Microscopic Traffic Simulation Models and Software: An Open Source Approach (081-FH5) Small Business Innovation Research Program (SBIR), Phase II
Project Information
Open source offers the transportation research community a window to examine those rules to avoid misuse of the software in their research projects. Most significantly, the transportation research community can share the software enhancements with other researchers, and commercial model developers can more readily adapt the algorithms. Researchers not only need to modify and add new rules to make the software work better but also to accommodate new technologies and new traffic operations, such as Global Positioning System (GPS)-based vehicles and high-occupancy toll (HOT) lanes. Practicing traffic engineers will wish to avoid many of the new technologies that do not fit into their practice and thus are not the target audience for this research.
Goals:
The key project objective is to create a traffic modeling tool that is optimized for transportation research rather than transportation operations. This model will be programmed from scratch using the algorithms developed during the CORridor SIMulation (CORSIM), Traffic EXperimental Analytical Simulation (TEXAS), and Next Generation Simulation (NGSim) research. The model will be known as etFOMM (enhanced traffic Flow Open-source Microscopic Model).

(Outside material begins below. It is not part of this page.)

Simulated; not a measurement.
{"formula": "Cs2LiVS4", "space_group": "Fddd", "property": "Seebeck coefficient against doping and temperature", "of": {"carriers": "electrons"}, "method": {"name": "Boltzmann equation at a constant relaxation time, on r²SCAN's bands with spin–orbit coupling and without rVV10", "program": "The DFT code and BoltzTraP2 26.3.1", "known_error": "In our only tests with gaps over 1 eV in r²SCAN, on three oxides and TiCoSb, whose gaps reach 2.2 eV, it fell short of all 14 measured coefficients, typically by a third."}, "notes": ["BoltzTraP2 interpolated the bands from 53 k-points that symmetry leaves distinct, and misses further points near the edges by about 2 meV.", "Each mass is that of one parabolic band with as many electrons and the same conductivity or Seebeck coefficient.", "The values without an axis are for grains of all orientations side by side.", "While one sign of carrier conducts, the coefficient depends on how the relaxation time changes with energy, and not on its length. The second set of values has scattering in proportion to the density of states, which in doped crystals missed measurements by more, nearly always falling short, and sometimes had the wrong sign.", "The highest power factor is sought among the dopings of 10¹⁷ to 10²¹ per cm³ that give the coefficient the carriers' own sign, and leave the Fermi level within 0.5 eV of the gap.", "Doping only moves the Fermi level in the static crystal's bands, which is crude at 10²¹ per cm³. Phonon drag and polarons are left out, and whether the crystal can be so doped or so heated isn't calculated.", "The remaining notes are on the crystal's structure and ground state.", "The gap in r²SCAN+rVV10 is typically 20 to 30% too narrow, by our tests."], "caution": "Some of these results are doubtful; see the notes after them.", "values": {"net_doping_per_cm3": [1e+18, 1e+19, 1e+20, 1e+21], "seebeck_coefficient_microvolt_per_K": {"300 K": [-564, -367, -180, -64], "600 K": [-670, -472, -279, -123], "900 K": [-733, -535, -339, -160]}, "seebeck_coefficient_with_scattering_by_density_of_states_microvolt_per_K": {"300 K": [-504, -308, -126, 8], "600 K": [-594, -396, -202, -36], "900 K": [-653, -455, -259, -79]}, "seebeck_coefficient_by_axis_microvolt_per_K": {"a": {"300 K": [-571, -374, -190, -84], "600 K": [-692, -494, -302, -144], "900 K": [-755, -556, -360, -177]}, "b": {"300 K": [-559, -362, -175, -34], "600 K": [-649, -451, -256, -90], "900 K": [-707, -509, -313, -133]}, "c": {"300 K": [-553, -356, -166, -21], "600 K": [-632, -434, -238, -65], "900 K": [-684, -486, -289, -103]}}, "conductivity_over_relaxation_time_1e18_per_ohm_m_s": {"300 K": [0.016, 0.16, 1.5, 10], "600 K": [0.012, 0.12, 1.1, 8.6], "900 K": [0.0088, 0.087, 0.85, 7.0]}, "conductivity_over_relaxation_time_by_axis_1e18_per_ohm_m_s": {"a": {"300 K": [0.024, 0.24, 2.3, 19], "600 K": [0.02, 0.2, 2.0, 17], "900 K": [0.017, 0.17, 1.6, 15]}, "b": {"300 K": [0.012, 0.12, 1.1, 6.3], "600 K": [0.0082, 0.081, 0.77, 4.9], "900 K": [0.0053, 0.053, 0.51, 3.7]}, "c": {"300 K": [0.011, 0.11, 1.1, 4.8], "600 K": [0.0073, 0.072, 0.67, 3.7], "900 K": [0.0043, 0.043, 0.41, 2.7]}}, "undoped_seebeck_coefficient_microvolt_per_K": {"900 K": -190}, "undoped_seebeck_coefficient_with_scattering_by_density_of_states_microvolt_per_K": {"900 K": -510}, "undoped_seebeck_coefficient_by_axis_microvolt_per_K": {"a": {"900 K": -217}, "b": {"900 K": 150}, "c": {"900 K": -882}}, "undoped_conductivity_over_relaxation_time_1e18_per_ohm_m_s": {"900 K": 7.1e-05}, "undoped_conductivity_over_relaxation_time_by_axis_1e18_per_ohm_m_s": {"a": {"900 K": 0.00013}, "b": {"900 K": 5.7e-05}, "c": {"900 K": 2.3e-05}}, "undoped_carriers_of_each_sign_per_cm3": {"900 K": 4700000000000000.0}, "fermi_level_above_the_conduction_band_bottom_eV": {"300 K": [-0.11, -0.04, 0.03, 0.16], "600 K": [-0.28, -0.16, -0.03, 0.13], "900 K": [-0.48, -0.3, -0.12, 0.08]}, "conductivity_mass_in_electron_masses": {"300 K": [1.8, 1.8, 1.9, 2.8], "600 K": [2.4, 2.4, 2.5, 3.3], "900 K": [3.2, 3.2, 3.3, 4.0]}, "seebeck_mass_in_electron_masses": {"300 K": [1.7, 1.7, 1.7, 2.2], "600 K": [2.0, 2.0, 2.0, 2.3], "900 K": [2.1, 2.1, 2.2, 2.2]}, "highest_power_factor_over_relaxation_time_1e10_W_per_m_K2_s": {"300 K": 5.1, "600 K": 13, "900 K": 18}, "doping_at_that_power_factor_per_cm3": {"300 K": 2e+20, "600 K": 7e+20, "900 K": 9e+20}, "seebeck_coefficient_at_that_power_factor_microvolt_per_K": {"300 K": -148, "600 K": -144, "900 K": -171}, "gap_of_these_bands_eV": 1.85}, "structure": {"origin_choice": 2, "cell": {"a": 5.831, "b": 13.601, "c": 24.207}, "sites": [["Cs", "16g", 0.125, 0.125, 0.4475], ["Li", "8a", 0.125, 0.125, 0.125], ["V", "8b", 0.125, 0.125, 0.625], ["S", "32h", 0.0921, 0.2847, 0.9257]], "relaxed_in": "r²SCAN+rVV10", "starting_structure": "a measured one from the Crystallography Open Database"}, "ground_state": {"method": "r²SCAN+rVV10", "program": "dft", "energy_above_hull_meV_per_atom": 0, "magnetic_order": "none"}, "notes_on_the_results": {"notes": ["The bands have a gap of 1.85 eV, against a gap of 1.85 eV without spin–orbit coupling.", "Within 0.3 eV of their bottom, the conduction bands have minima at Γ (one valley), at the zone-boundary point k = (0, 0, 1) (one valley, 0.10 eV higher), at Γ (one valley, 0.22 eV higher) and at the zone-boundary point k = (0, 0, 1) (one valley, 0.26 eV higher). Here k is in the reciprocal axes of the conventional cell. Valleys with a barrier of under 15 meV between them count as one.", "The undoped values hang on the gap, and the coefficient above all on the assumption that electrons and holes have the same relaxation time. At 900 K they hold only for a perfect crystal, since a real one's defects can outnumber so few carriers. At 900 K the coefficient can be tens of μV/K off, since the sums count no state over 18 kT from the Fermi level. At 300 and 600 K the gap is too wide for the sums to give them."]}, "run_times": {"this_property": ["r²SCAN single point, 2 runs (16 atoms): 14 s (20 k-points) and 22 s (80 k-points) on 4 vCPUs (AMD EPYC).", "r²SCAN single point with band energies (16 atoms, 20 k-points, bands at 63 k-points): 10 s on 16 vCPUs (AMD EPYC).", "r²SCAN single point with band energies (16 atoms, 20 k-points, bands at 5 k-points): 14 s on 4 vCPUs (AMD EPYC).", "r²SCAN+SOC single point with band energies, 2 runs (16 atoms, 20 k-points): 31 s (bands at 23 k-points) and 33 s (bands at 50 k-points) on 16 vCPUs.", "BoltzTraP2, band interpolation and Boltzmann transport (16 atoms, 15 bands, 53 irreducible k-points): 3 s on 4 vCPUs (Intel Xeon).", "BoltzTraP2, band interpolation and search for valleys (16 atoms, 15 bands, 53 irreducible k-points): 2 s on 4 vCPUs (Intel Xeon).", "Together these used 23 vCPU-minutes."]}}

- Small Business Innovation Research
- FY 2002-2022 / Operations / Transportation Systems Management and Operations
Phase I demonstrated that it is possible to create a traffic modeling tool optimized for research in Fortran 2000 that can be interfaced with object-oriented programming tools. In Phase I, the feasibility of creating an open-source flow microscopic model was explored. The model and its corresponding software are based on the same code base as the corridor simulation (CORSIM) base: (1) A vehicle component server is programmed. An open-source flow microscopic model probe vehicle on the surface street accepts the keyboard control of its location from the client side through the component-based application programmer interface. In the second case, the lanes on which vehicles are traveling on the freeway are controlled by a client through the keyboard input via the component-based application programmer interface as well. (2) Critical gaps with regard to running an open-source flow microscopic model with intelligent transportation systems hardware and communications and with the Traffic EXperimental Analytical Simulation (TEXAS) intersection collision model were explored. (3) Detailed discussions of laboratory tests were presented to Federal Highway Administration (FHWA) staff.